For his first one-person exhibition in the U.S., Fabrice Gygi, a European
shooting star, has transformed
the Swiss Institute’s gallery space into a
polling station.
Fabrice Gygi presents his work the way that a dealer of
illegal goods displays his objects on the street. He uses a mobile structure
that can vanish in the wink of an eye and reappear just as quickly
elsewhere - not seen, not captured, but always there. A structure too
heavy, too static, and he is dead, he disappears.
As in his first exhibitions,
Fabrice Gygi still works with canvas tarpaulins, fitted pipes, inflatable
modules, and wire mesh. He utilizes, for example: protective mattresses,
which he attaches around columns or along handrails ; tents for covering
a tribunal ; sand bags placed at the entrance to a museum ; fences made
of tarpaulins that form a barrier.
Besides the elaboration of a remarkably
coherent plastic language, the great force of Fabrice Gygi’s work resides
in an ambiguity never quite resolved in his proposals. Is a podium made
of grey-green canvas and wood designed for the use of wealthy generals,
who have at their disposal a little sentry box hastily constructed for viewing
a march of troops in the Valais Alps ? Or is it perhaps a mobile space for
surveillance, where those same generals, taken prisoner by guerrillas,
are being "exhibited" before entering the tent-tribunal ? But who decides :
a representative of authority or of the resistance ? Is this before or after
the coup d’état ? 

The work shown at SI: a kit for voting with booth, ballot box, crowd barriers,
benches, notice boards, flagpole, etc., shares the same ambiguity. For
whom are we going to vote? Is there really a choice? Is it just an installation
to please the media, as the die is already cast. Or is this kit a standard
model of what should be a fair voting? Anyway, it's hard to decide. This
state of indecisiveness makes such a work not pleasant at all, not
friendly-user or relation oriented. Fabrice Gygi doesn't care. Attempts
have been made to define art by its capacity to generate exchange, to
“inhabit” the everyday, to forge links between different segments of reality.

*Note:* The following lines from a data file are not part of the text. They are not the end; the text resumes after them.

CoTa2O6 (P42/mnm): theory against experiment

Néel temperature: calculated: r²SCAN+U 0.82 K | lab: 6.6 K
Volume: calculated: r²SCAN+D3 11.48 Å³/atom; PBE+U 11.77 Å³/atom; r²SCAN+D4 11.36 Å³/atom; PBE0 11.45 Å³/atom; r²SCAN 11.41 Å³/atom; GGA-PBE 11.69 Å³/atom; GGA-PBEsol 11.3 Å³/atom; SevenNet-0 (machine-learned potential) 11.79 Å³/atom; r²SCAN0 11.3 Å³/atom; HSE 11.45 Å³/atom; MACE-MPA-0 (machine-learned potential) 11.82 Å³/atom; B3LYP 11.74 Å³/atom; LDA 10.93 Å³/atom; BLYP 12.03 Å³/atom | lab: 11.43 Å³/atom (diffraction)
Band gap: calculated: PBE+U 2.92 eV; r²SCAN 1.71 eV; r²SCAN, corrected for spin-orbit coupling 1.69 eV; GGA-PBE 0.61 eV; BLYP 0.67 eV; HSE 3.88 eV; r²SCAN+U, corrected for spin-orbit coupling 3.13 eV; r²SCAN+D3 1.74 eV; PBE0 4.71 eV; r²SCAN+rVV10 1.69 eV; GW (G0W0@r²SCAN) 3.09 eV; LDA 0.00 eV; revPBE 0.74 eV; GGA-PBEsol 0.17 eV | lab: 3.22 eV (trirutile, powder, UV-Vis diffuse reflectance)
Benchmark for C6H10N18O2 (P-1)

Volume. Calculations give 9.69 Å³/atom with r²SCAN+rVV10. In the lab it is 10.02 Å³/atom (173 K, diffraction).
Density: calculated and measured

SrMgF4 (Cmcm): calculated: PBE0 3.76 g/cm³; HSE06 hybrid DFT 3.766 g/cm³; r2SCAN meta-GGA 3.85 g/cm³ | measured: 3.9 g/cm³ (X-ray density, X-ray powder diffraction)
parawollastonite (CaSiO3) (P21/c): calculated: r2SCAN0 2.95 g/cm³; r2SCAN meta-GGA 2.91 g/cm³ | measured: 2.9 g/cm³ (wollastonite 2M, X-ray density); 2.92 g/cm³ (β' (para-wollastonite)); 2.915 g/cm³ (parawollastonite, 298 K); 2.905 g/cm³
arsenopyrite-type CoSb2: calculated: r2SCAN+rVV10 8.44 g/cm³; DFT (PBE) 8.204 g/cm³; r2SCAN meta-GGA 8.34 g/cm³; DFT (PBEsol) 8.564 g/cm³ | measured: 8.34 g/cm³ (300 K); 8.37 g/cm³ (arsenopyrite, 298 K)
RbZn2(HPO4)(PO4) (P-1): calculated: r2SCAN meta-GGA 3.25 g/cm³ | measured: 3.253 g/cm³ (single crystal, 293 K, X-ray density, single-crystal X-ray diffraction)
γ-MnS (P63mc): calculated: r2SCAN meta-GGA 3.38 g/cm³; r2SCAN+rVV10 3.43 g/cm³ | measured: 3.248 g/cm³ (wurtzite)
Cs2ZnSn3Se8 (P212121): calculated: r2SCAN+rVV10 4.83 g/cm³ | measured: 4.822 g/cm³ (orthorhombic, calculated from X-ray cell)
tetragonal Ta (P42/mnm): calculated: r2SCAN meta-GGA 16.3 g/cm³; DFT (PBE) 16.09 g/cm³; DFT (PBEsol) 16.63 g/cm³ | measured: 16.326 g/cm³ (β)
sigma-Ta2Al: calculated: DFT (PBEsol) 12.88 g/cm³; DFT (PBE) 12.55 g/cm³; r2SCAN meta-GGA 12.69 g/cm³ | measured: 12.774 g/cm³ (X-ray)
ponomarevite (K4Cu4OCl10): calculated: r2SCAN+U 2.74 g/cm³; r2SCAN meta-GGA 2.74 g/cm³ | measured: 2.78 g/cm³ (ponomarevite, measured specific gravity); 2.72 g/cm³ (ponomarevite, calculated from X-ray cell)
Zr7O9F10 (Pbam): calculated: r2SCAN+rVV10 4.51 g/cm³ | measured: 4.59 g/cm³ (single crystal, X-ray density)
haradaite (SrVSi2O7): calculated: r2SCAN+U 3.74 g/cm³ | measured: 3.8 g/cm³ (haradaite)
mattagamite (CoTe2): calculated: r2SCAN meta-GGA 7.77 g/cm³; DFT (PBE) 7.804 g/cm³; r2SCAN+D4 7.88 g/cm³; rev-vdW-DF2 8.022 g/cm³; r2SCAN+rVV10 7.9 g/cm³ | measured: 8 g/cm³ (marcasite, from X-ray cell)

FeWO4 (P2/c): calculated and measured properties

Bulk modulus
- measured: 136 GPa (powder, high-pressure XRD to 20 GPa)
- calculated, r2SCAN meta-GGA: 135 GPa

Density
- measured: 7.52 g/cm³ (wolframite, 298 K, X-ray diffraction)
- measured: 7.5 g/cm³ (ferberite, natural mineral)
- measured: 7.51 g/cm³ (ferberite, natural mineral)
- calculated, DFT (PBE): 6.71 g/cm³
- calculated, r2SCAN meta-GGA: 6.84 g/cm³

Volume
- measured: 11.13 Å³/atom (diffraction)
- measured: 11.66 Å³/atom (diffraction)
- measured: 11.31 Å³/atom (diffraction)
- measured: 11.26 Å³/atom (diffraction)
- calculated, r2SCAN meta-GGA: 12.29 Å³/atom
- calculated, DFT (PBE): 12.53 Å³/atom

Formation energy
- measured: -1184.5 kJ/mol, or -2.0461 eV/atom (formation enthalpy, ferberite, 298.15 K)
- measured: -274.1 kcal/mol, or -1.981 eV/atom (formation enthalpy, ferberite)
- measured: -1155 kJ/mol, or -1.9951 eV/atom (formation enthalpy, 298 K)
- measured: -276 kcal/mol, or -1.99 eV/atom (formation enthalpy, 298 K)
- calculated, r2SCAN meta-GGA: -1.988 eV/atom
- calculated, DFT (PBE): -1.732 eV/atom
Volume, by material and method

La2NiGa12 (P4/nbm): lab: 19.11 Å³/atom (298 K, diffraction) | calculated: r2SCAN 18.94 Å³/atom
C6H11Cl5OZr (P-1): lab: 13.73 Å³/atom (123 K, diffraction) | calculated: r²SCAN+rVV10 13.24 Å³/atom
C8H24Cl4N2Pb (Cmc21): lab: 11.22 Å³/atom (293 K, diffraction) | calculated: r²SCAN+rVV10 10.71 Å³/atom
Rb2AgVS4 (Fddd): lab: 28.16 Å³/atom (diffraction) | calculated: PBEsol 27.28 Å³/atom; r2SCAN 28.59 Å³/atom; PBE 29.78 Å³/atom; revPBE+D3 27.19 Å³/atom; LDA 25.36 Å³/atom; rev-vdW-DF2 27.49 Å³/atom; HSE06 29.39 Å³/atom; LAK 28.92 Å³/atom
Sr7Pt3 (Pnma): lab: 34.24 Å³/atom (diffraction) | calculated: r2SCAN 34.88 Å³/atom
K3LuSi2O7 (P63/mmc): lab: 15.09 Å³/atom (diffraction) | calculated: r2SCAN 15.25 Å³/atom
LaAg (Pm-3m): lab: 26.58 Å³/atom (diffraction) | calculated: rSCAN 27.78 Å³/atom; PBEsol 26.42 Å³/atom; LDA 25.49 Å³/atom; r2SCAN 27.78 Å³/atom; PBE 28.11 Å³/atom; HSE06 28.25 Å³/atom; revPBE 28.49 Å³/atom; AM05 26.49 Å³/atom
C4H14I6N2Pb (P21/c): lab: 17.88 Å³/atom (293 K, diffraction); 17.43 Å³/atom (173 K, diffraction) | calculated: r²SCAN+rVV10 17.4 Å³/atom
C13H6Cl2N3O2 (P21/c): lab: 12.42 Å³/atom (293 K, diffraction) | calculated: HSE06+D3 12.19 Å³/atom; r²SCAN+D3(BJ) 11.8 Å³/atom; r²SCAN+rVV10 11.65 Å³/atom; rVV10 11.81 Å³/atom
C4H2N4S4 (C2/c): lab: 15.05 Å³/atom (291 K, diffraction) | calculated: r²SCAN+D3(BJ) 14.28 Å³/atom; rVV10 14.11 Å³/atom; HSE06+D3 15.08 Å³/atom; r²SCAN+rVV10 14.1 Å³/atom; PET-OMat-S+D3(BJ) (machine-learned potential) 14.43 Å³/atom; r²SCAN+D3(BJ)-ATM 14.45 Å³/atom; LDA 13.05 Å³/atom
BaAg2Hg2O4 (P4/nbm): lab: 18.11 Å³/atom (diffraction) | calculated: r2SCAN 18.33 Å³/atom; r²SCAN+rVV10 17.87 Å³/atom; PBE 19.15 Å³/atom
EuMn2O5 (Pbam): lab: 11.26 Å³/atom (diffraction) | calculated: r2SCAN 11.21 Å³/atom; r²SCAN+U 11.36 Å³/atom
C24H56BiI9N4 (P-1): lab: 12.49 Å³/atom (290 K, diffraction) | calculated: PBEsol 12.5 Å³/atom; PET-MAD-S 1.6 (machine-learned potential) 12.87 Å³/atom
monoclinic Mo8O23 (P2/c): lab: 14.21 Å³/atom (diffraction) | calculated: r²SCAN+U 14.33 Å³/atom
KGa2Cl7 (Pna21): lab: 28.30 Å³/atom (diffraction) | calculated: r²SCAN+rVV10 27 Å³/atom
leucophanite (NaCaBeSi2O6F): lab: 11.42 Å³/atom (diffraction); 11.37 Å³/atom (diffraction) | calculated: r2SCAN 11.31 Å³/atom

Pd2OCl2 (I41/amd): theory against experiment

### Lattice constant a
| source | value | notes |
|---|---|---|
| experiment | 6.313 Å | - |
| DFT-r2SCAN | 6.368 Å | calculated |

### Lattice constant c
| source | value | notes |
|---|---|---|
| experiment | 9.872 Å | cell quoted from ICSD 61333 |
| DFT-r2SCAN | 9.88 Å | calculated |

Benchmark for LaNbO3(TeO3) (P-1)

### Volume
| source | value | notes |
|---|---|---|
| r2SCAN | 14.55 Å³/atom | calculated |
| HSE06 | 14.51 Å³/atom | calculated |
| expt. | 14.45 Å³/atom | diffraction |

How well do first-principles methods describe double perovskite Cs2NaSbCl6 (Fm-3m)?

Lattice constant a. Measurements give 10.77 Å (cubic, powder X-ray diffraction) and 10.778 Å (X-ray powder diffraction). Calculations give 10.78 Å with r2SCAN meta-GGA and 10.88 Å with HSE06 hybrid DFT.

CsLuS2 (P63/mmc): calculated and measured properties

Lattice constant a: calculated: PBEsol 3.949 Å; r2SCAN 3.997 Å | measured: 3.98 Å
Lattice constant c: calculated: PBEsol 15.78 Å; r2SCAN 16.05 Å | measured: 15.951 Å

Certainly, much of today’s art tastes “real” but, just as Canada Dry is not
whiskey, so art is not reality. Or rather art, which is always furtive, constitutes
a parallel reality. Artists like Gygi are not obsessed with organizing
neighborly, even fruitful relations between these two realities. Never there
where you expect them, they are constantly developing transfer movements,
activating energy vectors and the constant oscillations that undermine our
systems of interpretation. (Marc-Olivier Wahler)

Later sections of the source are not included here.